Cellulosic fabric-reinforced cementitious matrix (FRCM) presents potential to wide uses, including structural and architectural applications. Nevertheless, the majority of studies are firstly focused on enhancing the intrinsic properties of materials, for later to perform the applications of these composite materials.

Physical properties of textile materials were discussed. Low entangled yarns present potential to increase the tensile properties. Some cases of cellulosic textile applications were performed in polymers. However, they have seldom been used in cementitious matrix. Simple design ligaments of cellulosic woven have been used to cementitious composites, mainly plains and basket waves, but also handmade fabrics from natural fibers (hemp, flax, sisal, and cotton) showed good performances.

Cellulosic textile structures for cementitious composites have employed one or more combined treatments, which presents the relevance of theme. There are many alternatives (chemical and physical) to cellulosic textile treatments (e.g., NaOH, thermic, hornification). Resin coatings and pozzolan additions increased the mechanical properties of composites when compared without these treatments.

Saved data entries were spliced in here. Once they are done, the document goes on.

DFT results

The complex formed by a Hf atom occupying an In lattice site and an O self-interstitial in bixbyite In₂O₃ (No. 206) was studied in hybrid DFT (HSE06) (remark: shallow levels aren't counted), where its highest stable charge equals 2 e and its lowest stable charge equals -1 e.
Al on Si's site next to Al on Si's site in Si2N2O (Cmc21) was studied in hybrid DFT (HSE06) (remark: shallow levels aren't counted), where its highest stable charge equals 1 e and its lowest stable charge equals -2 e.
Within hybrid DFT (HSE06), a N interstitial defect in 4H-SiC (remark: N_i can rearrange into a lower defect; shallow levels aren't counted) is found to have a highest stable charge of 2 e and a lowest stable charge of -1 e.
Within hybrid DFT (HSE06), Ge on Si's site next to Pt on Si's site in diamond cubic Si (Fd-3m) (remark: shallow levels aren't counted) is found to have a highest stable charge of 2 e and a lowest stable charge of -1 e.
The complex formed by an Y atom occupying a Zr lattice site and a missing O atom in monoclinic ZrO₂ (No. 14) was studied in hybrid DFT (HSE06) (remark: shallow levels aren't counted), where its highest stable charge equals 1 e and its lowest stable charge equals -1 e.
Within hybrid DFT (HSE06), the complex formed by a Si atom occupying a Ge lattice site and a missing O atom in quartz-type GeO₂ (remark: Si_Ge–v_O(+2) may not be converged; shallow levels aren't counted) is found to have a highest stable charge of 2 e.
Within hybrid DFT (HSE06), Na on Ca's site in CaF2 (Fm-3m) (remark: shallow levels aren't counted) is found to have a highest stable charge of 1 e and a lowest stable charge of -1 e.
A missing Zn atom in ZnSe was studied in hybrid DFT (HSE06) (remark: the host may rearrange around v_Zn(+1); shallow levels aren't counted), where its highest stable charge equals 1 e.
Within hybrid DFT (HSE06), a H interstitial defect in MgO (remark: shallow levels aren't counted) is found to have a highest stable charge of 1 e and a lowest stable charge of -1 e.
Within hybrid DFT (HSE06), the complex formed by a La atom occupying a Hf lattice site and a La atom occupying a Hf lattice site in HfO₂ (No. 29) (remark: the host may rearrange around La_Hf–La_Hf(+2); shallow levels aren't counted) is found to have a highest stable charge of 2 e.
Within hybrid DFT (HSE06), the complex formed by an Y atom occupying a Ti lattice site and an Y atom occupying a Ti lattice site in anatase TiO₂ (remark: the host may rearrange around Y_Ti–Y_Ti(+2); shallow levels aren't counted) is found to have a highest stable charge of 2 e.
The complex formed by a Fe atom occupying a Ga lattice site and a H interstitial defect in GaN was studied in hybrid DFT (HSE06) (remark: shallow levels aren't counted), where its highest stable charge equals 1 e and its lowest stable charge equals 0 e.
The complex formed by a Te atom occupying an As lattice site and a missing As atom in GaAs was studied in hybrid DFT (HSE06) (remark: Te_As–v_As can rearrange into a lower defect; shallow levels aren't counted), where its highest stable charge equals 2 e.
The complex formed by a S atom occupying an O lattice site and a S atom occupying an O lattice site in low quartz (SiO₂) was studied in hybrid DFT (HSE06) (remark: shallow levels aren't counted), where its highest stable charge equals 2 e and its lowest stable charge equals 0 e.
The complex formed by a Ca atom occupying an Al lattice site and a Li atom occupying an Al lattice site in AlN was studied in hybrid DFT (HSE06) (remark: the host may rearrange around Ca_Al–Li_Al(+2); shallow levels aren't counted), where its highest stable charge equals 2 e.
The complex formed by an Al atom occupying a Hf lattice site and a H interstitial defect in ordered Hf₀.₅Zr₀.₅O₂ (No. 7) (atomically ordered alloy) was studied in hybrid DFT (HSE06) (remark: shallow levels aren't counted), where its highest stable charge equals 1 e and its lowest stable charge equals -2 e.
Within hybrid DFT (HSE06), the complex formed by a N atom occupying an O lattice site and a H interstitial defect in HfSiO₄ (No. 141) (remark: N_O–H_i(+6) may not be converged; the host may rearrange around N_O–H_i(+6); shallow levels aren't counted) is found to have a highest stable charge of 6 e.
Within hybrid DFT (HSE06), Be on B's site next to a vacancy of B in cubic BAs (F-43m) (remark: shallow levels aren't counted) is found to have a highest stable charge of 0 e and a lowest stable charge of -3 e.
Within hybrid DFT (HSE06), Ga vacancy in CuAu-I ordered InGaAs2 (P-4m2) (an ordered alloy) (remark: v_Ga can rearrange into a lower defect; shallow levels aren't counted) is found to have a highest stable charge of -1 e and a lowest stable charge of -3 e.
Within hybrid DFT (HSE06), N on O's site next to a vacancy of Al in alpha-Al2O3 (R-3c) (remark: N_O–v_Al can rearrange into a lower defect; shallow levels aren't counted) is found to have a highest stable charge of 4 e.
The complex formed by a N atom occupying an O lattice site and a missing In atom in ZnGaInO₄ (No. 10) (atomically ordered alloy) was studied in hybrid DFT (HSE06) (remark: N_O–v_In(+4) may not be converged; shallow levels aren't counted), where its highest stable charge equals 4 e.
The complex formed by a C atom occupying an O lattice site and a Ti atom occupying a Ga lattice site in beta-Ga₂O₃ (No. 12) was studied in hybrid DFT (HSE06) (remark: C_O–Ti_Ga(+6) has rearranged away from the named sites; C_O–Ti_Ga(+6) may not be converged; the host may rearrange around C_O–Ti_Ga(+6); shallow levels aren't counted), where its highest stable charge equals 6 e.
The complex formed by an Al atom occupying an Y lattice site and an O self-interstitial in cubic Y₂O₃ (No. 206) was studied in hybrid DFT (HSE06) (remark: shallow levels aren't counted), where its highest stable charge equals 2 e and its lowest stable charge equals -2 e.
Within hybrid DFT (HSE06), the complex formed by a Cl atom occupying a Se lattice site and a missing Se atom in 2H-WSe₂ (No. 194) (remark: shallow levels aren't counted) is found to have a highest stable charge of 1 e and a lowest stable charge of -1 e.
The complex formed by a Sr atom occupying a La lattice site and a Sr atom occupying a La lattice site in A-La₂O₃ was studied in hybrid DFT (HSE06) (remark: the host may rearrange around Sr_La–Sr_La(+1); a lower state of Sr_La–Sr_La(+1) may be missing; shallow levels aren't counted), where its highest stable charge equals 1 e.
Within hybrid DFT (HSE06), the complex formed by a C atom occupying a N lattice site and a Hf atom occupying a Si lattice site in β-Si₃N₄ (remark: shallow levels aren't counted) is found to have a highest stable charge of 1 e.
Within hybrid DFT (HSE06), the complex formed by a Cu atom occupying a Zn lattice site and a Li atom occupying a Zn lattice site in ZnO (remark: shallow levels aren't counted) is found to have a highest stable charge of 0 e and a lowest stable charge of -1 e.
Within hybrid DFT (HSE06), the complex formed by an Al atom occupying a Zn lattice site and an Al atom occupying a Zn lattice site in ZnTe (remark: shallow levels aren't counted) is found to have a highest stable charge of 2 e and a lowest stable charge of 0 e.
W on Mo's site next to a vacancy of Mo in 2H-MoS2 (P63/mmc) was studied in hybrid DFT (HSE06) (remark: shallow levels aren't counted), where its highest stable charge equals 0 e.
The complex formed by a S atom occupying a P lattice site and a H interstitial defect in GaP was studied in hybrid DFT (HSE06) (remark: shallow levels aren't counted), where its highest stable charge equals 2 e and its lowest stable charge equals 0 e.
First-principles data

## CmSe2 (space group P4/nmm)
PBEsol results
atomic volume: 22.7 Å³/atom

## Ag2CdPbO4 (space group P2/m)
r2SCAN+rVV10 results
D(E) averaged from about 0.2 eV below to about 0.2 eV above EF: 0.163 states/eV per atom

## HfMo2CrN4 (space group P3m1)
PBEsol results
lattice constant a: 2.865 angstrom
c-axis lattice parameter: 11.06 angstrom
theoretical density: 10.10 g cm⁻³
mean nearest-neighbour distance: 2.131 angstrom

## Hg2RhAl3 (space group R-3m), at p = 10 GPa
BLYP results
atomic volume: 17.5 Å³/atom

## InAs (space group Cmcm)
r2SCAN results
formation enthalpy: -0.13 eV/atom
experimental value: InAs (zincblende, F-43m): formation enthalpy = -57.7 kJ/mol (300 K)

## LiEuGe2 (space group Pnma)
PBE+U results
atomic volume: 22.6 Å³/atom
experimental value: volume = 22.07 Å³/atom (200 K, diffraction)

## ordered Mg0.5Hg0.25Zn0.25Se (space group R3m)
HSE06 results
theoretical Eg: 1.54 eV

## C6H16Al2Cl4N2 (space group P-1)
HSE06+D3 results
atomic volume: 11.4 Å³/atom

## C8H2Cl4O4 (space group C2/m), lattice fixed to that of C8H2Br4O4
vdW-DF2 results
theoretical minimum direct band gap: 3.622 eV

## PtAl4Ge (space group P4/mmm)
PET-OMat-S (machine-learned potential) results
modulus of rigidity (Hill average): 26.66 GPa
isotropic Young's modulus in the Voigt–Reuss–Hill (VRH) scheme: 72.50 GPa
elastic stiffness c11: 134.4 GPa
elastic stiffness c12: 73.72 GPa
elastic stiffness c13: 74.96 GPa
elastic stiffness c33: 86.50 GPa

## Pb4SnS3Se2 (space group I4/mmm), at 4 GPa
r2SCAN results
relative change in volume ΔV/V0: -6.166 %

## isoferroplatinum (FePt3), -1.6% biaxial strain parallel to (001)
PBEsol results
remark: not the ground state
atomic volume: 14.1 Å³/atom
experimental value: unstrained FePt3 (Pm-3m): volume = 14.42 Å³/atom (diffraction)

## P4SeO7 (space group P-1), at 4 GPa
r2SCAN+D3(BJ) results
remark: doubtful
electron effective mass m*: 0.82 m₀

## LaNiAl (space group P-62m), +2.4% biaxial strain in the (0001) plane, other dimensions held
PET-OMAD-S (machine-learned potential) results
ΔE vs. the undeformed cell: 10.96 meV per atom
average of the two in-plane principal stresses (tension taken as positive): 3.345 GPa

## Pd2Ni13 (space group P-1)
PET-OMat-S (machine-learned potential) results
modulus of rigidity (Hill average): 80.39 GPa
isotropic Young's modulus in the Voigt–Reuss–Hill (VRH) scheme: 212.4 GPa
VRH Poisson's ratio: 0.321
longitudinal sound speed in the polycrystalline material: 5.681 km s⁻¹
S-wave velocity of the polycrystalline material: 2.918 km s⁻¹
θD^el: 431.8 K

## NiPtCu12 (space group P-1)
PET-OMat-S (machine-learned potential) results
formation enthalpy: -0.03 eV/atom

## ZrMn6GaPb5 (space group P-6m2)
LDA results
remark: not the ground state
theoretical Eg: 0.00 eV

## BeCdHgTe3 (space group P3m1)
r2SCAN results
formation enthalpy: -0.32 eV/atom

## Ti6RuRh (space group I4/mmm)
PET-OMat-S (machine-learned potential) results
formation enthalpy: -0.40 eV/atom

## Cd4Mg6TeS3Se6 (space group Pm)
PBEsol results
formation enthalpy: -0.94 eV/atom

## RbClF6 (space group R-3m), lattice fixed to that of KClF6
HSE06 results
theoretical Eg: 4.43 eV

## WAu7 (space group I4/mmm)
PBEsol results
atomic volume: 16.8 Å³/atom

## SnCd4Se4Te (space group R3m), +1.6% biaxial strain parallel to (0001)
PBEsol results
D(E) averaged from about 0.2 eV below to about 0.2 eV above EF: 0.142 states/eV per atom
ΔE vs. the undeformed cell: 3.514 meV per atom
average of the two in-plane principal stresses (tension taken as positive): 1.529 GPa

## CaAl2SiO6 (space group Cc)
rigid-ion Morse (force field) results
atomic volume: 10.4 Å³/atom

## Pb2GeS4 (space group P21/m)
HSE06 results
mean distance between the lead site and the 6 closest atoms: 3.100 angstrom

## CsRbNbCl4Br2 (space group I-4m2), [001] axis strained uniaxially by -3%
PBEsol results
atomic volume: 29.6 Å³/atom

## ordered PuAs0.75P0.25 (space group Pm-3m), +0.5% biaxial strain parallel to (001)
AM05 results
theoretical Eg: 0.00 eV

## Sc2TiO5 (space group Cmcm), +0.8% biaxial strain in the (001) plane
MACE-MPA-0 (machine-learned potential) results
atomic volume: 13.0 Å³/atom

## In2Ga5P7 (space group R3m), [0001] axis strained uniaxially by +1.5%
PBEsol results
hole eff. mass (directional harmonic avg.): 0.263 m₀
ΔE vs. the undeformed cell: 2.079 meV per atom
uniaxial stress (tension positive): 2.166 GPa

## Ba2BiAsO6 (space group R-3), lattice fixed to that of Ba2BiSbO6
PBEsol results
remark: doubtful
hole eff. mass (directional harmonic avg.): 1.022 m₀

## zinc-blende PbTe
PBEsol results
theoretical density: 5.978 g cm⁻³
mean nearest-neighbour distance: 3.114 angstrom
lattice constant a: 7.192 angstrom
mean distance between the lead site and the 4 closest atoms: 3.114 angstrom
experimental value: PbTe (rock-salt, Fm-3m): density = 8.24 g/cm³

## GeFBr (space group C2/m)
rev-vdW-DF2 results
hole eff. mass (directional harmonic avg.): 0.881 m₀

Future investigations are necessary to improve cellulosic FRCM; opportunities for study in textile area are proposed: enlargement of fabric technologies, hybrid fibers in order to provide better performances, machinery technology (3D fabrics, complex knit) adaptation to use cellulosic fibers, and new architectural design for cellulosic FRCM applications (curved forms and sizes). There are still shortcomings in cellulosic fiber durability, which demands more studies.